While many people are enjoying the effects “El Nino” has had in creating unseasonably mild weather here in Northwestern Ontario so far this winter, those associated with snowmobiling clubs aren’t so happy.
In fact, the lack of snowfall and warm weather forced the 450-member Sunset Country Snowmobile Club to cancel its first run of the season, originally slated for last weekend.
“Our club ride was cancelled last weekend and right now our poker ride for Jan. 10 won’t go if the weather doesn’t begin to co-operate,” club president Jerry Darvell warned Monday morning.
“Right now, everything is put on hold because we don’t have any snow so we haven’t been doing anything," he added. "[And] I talked to the guys in Emo and they’re doing the same thing.”
Darvell said at this time last year, snowmobilers already had been out on the trails for almost a month.
Tom Beck, who looks after the grooming and trail co-ordination for the local club, said they haven’t had a chance to properly groom the trails. And he added it’s tough to even guess when drivers will get a chance to ride for the first time this season.
“It totally depends on the weather," he stressed. ”We’d need about another eight inches of new, good heavy snow to be able to start grooming.
“But even when we get that, if we don’t get any cold weather, the ice won’t be any good," he noted. "The ice is very thin out there.”
Beck, also co-owner of Pinewood Sports here, said the club was expecting to equal last year’s number of trail permits sold (around 600) but stressed sales have been slowed by the unseasonal weather.
“You can appreciate people not buying them if they can’t ride,” he reasoned.
But it isn’t just local snowmobilers who are bemoaning the strange weather this winter.

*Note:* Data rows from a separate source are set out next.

First-principles data

beta-Si3N4, rhenium dopant on a silicon site, μ_tot(q = -2) = 1 μB, μ_tot(q = -3) = 0 μB
functional: HISS
remark: one charge is never the lowest (negative U); this method missed its lab check
(−3/−2) level relative to the valence band maximum: 4.32 eV
(−3/−2) level's depth below the conduction band minimum: 2.31 eV

the gas-phase reaction Hf(NMe2)3(OSiH3) → Hf(NMe2)2(OSiH3) + NMe2
functional: PBE0-D3(BJ)
remark: not checked against measurements
bond dissociation enthalpy at 298 K: 373.6 kJ mol⁻¹
reaction entropy at a temperature of 298 K and a pressure of 1 bar: 199 J/(mol K)

balanced reaction 2 RuCl4 + 14 SiH2I2 → Ru2Si3 + 7 SiI4 + 4 SiCl2 + 14 H2 (solid Ru2Si3, all other species gaseous)
functional: ωB97M(2) with measured sublimation enthalpies and rev-vdW-DF2's formation energy of the solid
remark: the same calculation in ωB97M-V missed its lab check
ΔH_rxn(298 K): -8.80 eV

substitutional Si_(1−x)As_x (Fd-3m, x = 3.12%, [As] = 1.5×10²¹ cm⁻³), without spin-orbit coupling, periodic arrangement of neutral dopant atoms, undoped bulk r2SCAN cell dimensions
functional: HSE06 on r²SCAN geometries
remark: this method missed its lab check
EF − EV: 1.455 eV
optical (conductivity) effective mass of electrons: 0.358 m0
Drude plasma frequency: 2.44 eV

gaseous RhH, name: rhodium monohydride
functional: ωB97X-D3(BJ)
E_ZPE: 0.122 eV
ω_harm: 1967 cm-1

(CH3)3CNH2* on Mo(111)
functional: rev-vdW-DF2
remark: this method missed its lab check
chemisorption or physisorption energy (negative if bound): -1.38 eV
formation energy (gas-phase references: CH4, NH3, H2): 1.22 eV

bare TiN(100), N atom (bonded to H and 2 C) of intact adsorbed imidazole, coverage 0.86 per nm²
functional: r²SCAN ΔSCF on r²SCAN+rVV10 geometries
remark: its lab check passed, but had no case like this; the hole is probably overscreened in this small cell; a charge-transfer final state, so the main line may lie higher
binding energy Eb of the nitrogen 1s level with respect to the Fermi energy after calibration to one experimental line: 401.97 eV
ΔBE(N 1s) vs. the substrate peak: 4.75 eV
final-state (screening) contribution to the N 1s binding energy shift from the substrate line: 0.96 eV

Ca and Zr co-doped wurtzite GaN (8.33% and 8.33% of cation sites, respectively), no applied stress, one SQS realization with cell contents Ga40Ca4Zr4N48
functional: r²SCAN+rVV10
remark: not checked against measurements
a: 3.266 Å
c: 5.227 Å

gas-phase ion-pair formation e⁻ + ZnMeBr → ZnMe⁺ + Br⁻ + e⁻
functional: B2GP-PLYP-D3(BJ)//ωB97X-D3(BJ)
remark: not checked against measurements
thermochemical onset at 0 K: 8.08 eV

the (-103) twin boundary in monoclinic HfO2
functional: hybrid DFT (HSE06)
remark: from thin grains and few k-points, so it can be tenths of an eV off; the two grains' band edges are offset, which narrows the gap; a lower structure may exist; may depend on the cell's size
calculated electronic band gap: 5.31 eV
highest occupied level relative to the bulk VBM: 0.18 eV
lowest unoccupied level relative to the bulk CBM: -0.17 eV

InGaZnO4 (P2/m), fluorine interstitial defect complexed with a hydrogen interstitial defect, cation-ordered structure, total magnetic moment 2 μB for q = +2 and 1 μB for q = +1
functional: HISS
remark: the same atoms are lower as another defect; such barriers missed their lab check, and real ones can be far lower
classical thermal barrier for hole capture from the 1D configuration-coordinate model, starting charge state +1: 0.12 eV

partially Cl-substituted Si(111):H (one H per top Si atom, 0.9 H nm⁻² exchanged for Cl), reaction H(surface) + HCl(g) → Cl(surface) + H2(g), cell area 1.15 nm²
functional: HSE06//r²SCAN+rVV10
remark: r2SCAN+rVV10 missed its lab check on metals
mean energy change of the reaction on going from zero to this coverage: -0.67 eV

1,3-diisopropyltriazene adsorbed on α-cristobalite SiO2(101) with 4.9 single silanols per nm², adsorbed as the whole molecule, 0.61 per square nanometre
functional: r²SCAN+rVV10
remark: this method missed its lab check
E_slab+ads − E_slab − E_ads,free: -1.06 eV

amorphous phase of In-Ga-Zn-O with 2:1:1 cation stoichiometry, In atom (bonded to 6 O at 2.09 to 2.34 Å), defect-free, melt-quenched sample 3
functional: DFT (r2SCAN)
remark: such values missed their lab check, which had only other elements; a learned potential made the glass
¹¹⁵In C_Q: -254 MHz
EFG asymmetry parameter η: 0.36

bare W(110) surface, C atom (in C8H23HfN4; bonded to 3 H and N; one of 7 alike) of reacted Hf(NMe2)4 (split into C8H23HfN4 (on W) and H (on W)), coverage = 0.88/nm2
functional: PBEsol ΔSCF on r²SCAN+rVV10 geometries
remark: its lab check passed, but had no case like this; other products may be lower
binding energy Eb of the carbon 1s level with respect to the Fermi energy after calibration to one experimental line: 285.49 eV

alpha-Al2O3, nitrogen dopant on an oxygen site complexed with an aluminum vacancy, charge -3, spin 1/2, about C1 symmetry, nucleus: O with 3 Al at 1.76 to 1.85 Å, 2.7 Å from the atom with the most spin
functional: r²SCAN on HSE06 geometries
remark: in a test radical the isotropic part was over 25% off the all-electron value
Fermi contact hyperfine coupling a_iso of ¹⁷O: -9.23 MHz
b(¹⁷O) in A∥ = a + 2b: -3.16 MHz

COS adsorbed on the clean Si-Co-Si-terminated CoSi2(111) surface, coverage 0.91 per nm², reacted: split into CO (on Co) and S (on Co and Si), 1 S-C bond opened
functional: r²SCAN+rVV10
remark: not checked against measurements; other products may be lower
reactive adsorption energy relative to the gas-phase molecule (negative = exothermic): -2.66 eV

zinc-blende SiC, hydrogen interstitial defect, 3C, q = 0, S = 1/2, approx. Cs point group
functional: r²SCAN on HSE06 geometries
remark: this charge is never the stable one; the cell is far too small for this state
total spin population on the C atoms: 0.23 electrons
total spin population on the H atoms: 0.02 electrons
total spin population on the Si atoms: 0.76 electrons

2H-AlN, scandium dopant on an aluminum site, most stable configuration of each charge state
functional: hybrid DFT (HSE06)
remark: not checked against measurements
V_rel (q = 0): 7.0 Å³
biaxial strain coefficient of the formation energy, (001) plane, tensile strain positive, charge state q = 0: -180 meV/%
strain derivative of the defect formation energy under uniaxial tension along [100], charge state 0: -64 meV/%

hydroxylated MgO(111), with 13.1 bridging OH per nm², surface Mg atom (bonded to 5 O, and to F of the adsorbate; 1.1 Å below the adsorbate-free surface's top heavy atom; one of 3 alike) beside reacted HF (split into F (on Mg) and H2O (with OH from the slab, with no bond to the surface)), coverage 1.09 per nm²
functional: r²SCAN ΔSCF on r²SCAN+rVV10 geometries
remark: its lab check passed, but had no case like this; its calibration, in a metal, may not carry over; other products may be lower
binding energy Eb of the magnesium 2p3/2 level with respect to the vacuum level of the surface without adsorbates (calibrated to one measured line): 51.81 eV

Ti(C2H5)Br3(a) → Ti(C2H4)Br3(a) + H(a) on the Al-terminated (110) face of Al3Ti
functional: rev-vdW-DF2
remark: this method puts whole depositions too far uphill
reaction energy at infinite separation of the adsorbed species: 0.36 eV

wurtzite GaN (P6_3mc), lithium interstitial defect, +1 charge state, 1 × 10²⁰ defects per cm³, excluding scattering by free carriers, isotropic average
functional: r²SCAN + T-matrix and Boltzmann transport
remark: this method missed its lab check on dopants that give free carriers; the defect's scattering is probably a little low
κL (300 K, massless defect, IFC perturbation only): 164 W/m·K

calcium- and tantalum-doped TiO2 anatase (1 Ca and 2 Ta in place of titanium in 8 formula units), energetically preferred among sampled configurations, mechanically free, P1 structure, axes a ≤ b of the anatase parent cell
functional: DFT (LDA)
remark: the same calculation in PBEsol on the r2SCAN+rVV10 structure missed its lab check
optical dielectric constant ε_opt (E ∥ a): 5.93
ion-clamped dielectric constant along b: 5.77
ε∞ along c: 5.29

pristine Ru(0001), reaction CoCp(CO)2 → Co(C5H5)(CO)* + CO* (CoCp(CO)2 = dicarbonyl(cyclopentadienyl)cobalt) at a full inhibitor layer of (dimethylamino)trimethylsilane (bound by SiMe3(NMe2) → SiC5H14N* + ½ H2; 1.9 per nm²), less one molecule per cell,, surface cell area 1.57 nm², p = 10 Pa
functional: transition-state theory on rev-vdW-DF2//r²SCAN+rVV10
remark: not checked against measurements; its electronic state is in doubt; with estimated vibrations
log10 of the net turnover frequency in s⁻¹ at 150 °C, neglecting competing reactions: 4.3
log10 of the net turnover frequency in s⁻¹ at 250 °C, neglecting competing reactions: 4.2
log10 of the net turnover frequency in s⁻¹ at 350 °C, neglecting competing reactions: 4.2

zinc-blende BP, magnesium dopant on a boron site, defects of charge -1 at 1 × 10²⁰ cm⁻³, no scattering by free electrons or holes
functional: HSE06 (partly with r²SCAN force constants) + T-matrix and Boltzmann transport
remark: the same calculation in r2SCAN missed its lab check on dopants that give free carriers
κ_lat at 300 K with the defects modeled as pure mass disorder: 432 W/m·K
LTC at 300 K with the defect modelled solely by changes in interatomic force constants: 189 W/m·K

initially bare Ni(110), after adsorbing 23.6 H per nm², 0.68 nm² cell
functional: r²SCAN+rVV10
remark: its electronic state is in doubt
number of broken back bonds per cell: 0.0

the product complex of the gas-phase abstraction MoO2Cl2 + SiH3 → MoO2Cl + SiH3Cl, doublet
functional: r²SCAN-D4//ωB97X-D3(BJ)
remark: not checked against measurements
ΔH(298 K) relative to separated reactants: -61.6 kJ mol⁻¹

β-Ga2O3 (C2/m), Tc on Ga's site, on the Ga site with 6 O neighbours at a mean 2.00 Å, net spin 3 μB at charge +1 and 2 μB at charge 0
functional: DFT (r2SCAN)
remark: such energies were too low in their lab check
vertical optical ionization energy, electron to the conduction band, initial charge state 0: 0.92 eV

1,2,4-triazole adsorbed on bare θ-TaN(0001), ending in Ta, adsorbed as the whole molecule, 1.12 per square nanometre
functional: vdW-DF2
remark: the surface is metastable, as it has a lower form
closest bonding distance of adsorbate N to surface Ta: 2.19 Å

amorphous phase of In-Ga-Zn-O with 1:2:1 cation stoichiometry, In atom (bonded to 5 O; to 6 O without the defect; 2.87 Å from the defect) at an O vacancy (charge +2; the missing O was bonded to 1 In, 1 Ga and 1 Zn; nearest metals Zn at 2.1 Å, Ga at 2.7 Å, In at 2.9 Å, Zn at 3.4 Å and Ga at 3.5 Å)
functional: DFT (r2SCAN)
remark: such values missed their lab check, which had only other elements; a learned potential made the glass; includes a lasting rearrangement of the glass
¹¹⁵In C_Q: 363 MHz
EFG asymmetry parameter η: 0.40

acid dissociation [VO2F(OH)]⁻ ⇌ [VO3F]²⁻ + H⁺ in aqueous solution
functional: r²SCAN-D4/SMD//B3LYP-D4 with no outer waters and a literature proton hydration energy
remark: the same calculation in ωB97M-V/SMD missed its lab check; the method's mean absolute error on like measurements is 4.0 log units
acid ionization constant (pK_a) at 25 °C: 13.4

gaseous Zn(OEt), name: ethoxozinc
functional: binary-encounter-Bethe (BEB) theory on Hartree-Fock orbitals with an ωB97M-V threshold
remark: not checked against measurements
maximum total EI cross section: 9.80 Å²
incident electron energy at maximum ionization cross section: 82 eV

The lack of snowmobiling also is having an impact on the local economy.
In fact, according to the International Snowmobile Manufacturers’ Association fact book, snowmobilers spend $6 billion on the sport each year on equipment, clothing accessories, and snowmobiling vacations.
Paul Noonan, co-owner of La Place Rendez-Vous here said although they haven’t experienced a drop-off as yet, he did admit they may start see a decrease in business after Christmas.
“We haven’t seen a drop-off yet because we don’t get that [snowmobile] traffic until January,” he noted.
But David Kaemingh, co-owner of T.J. Kaemingh & Sons Ltd. in Emo, said the late start definitely will affect him—and the tourists camps he supplies gas to.
“Already we’re about two or three weeks behind where guys aren’t buying the gas when they go out so it’s going to affect the tourist camps,” said Kaemingh, who’s also a member of the Borderland Snowmobile Club in Emo.
“Where [tourists camps] would normally re-order gas by Christmas, they now may not have to,” he added.
“And it will also affect places that sell the machines because people won’t be needing new ones if they’re not using the ones they already have,” he said.
Glenn Witherspoon, owner of Witherspoon's One Stop Gas & Propane, said he's experiencing first-hand the effects the warm weather has had on his business.
“It's affected us big time. We're geared in this country for the winter weather during [November through March] but snowmobilers just aren't buying gas,” said Witherspoon.
“Everyone likes the nice weather but it has affected us [financially] here.”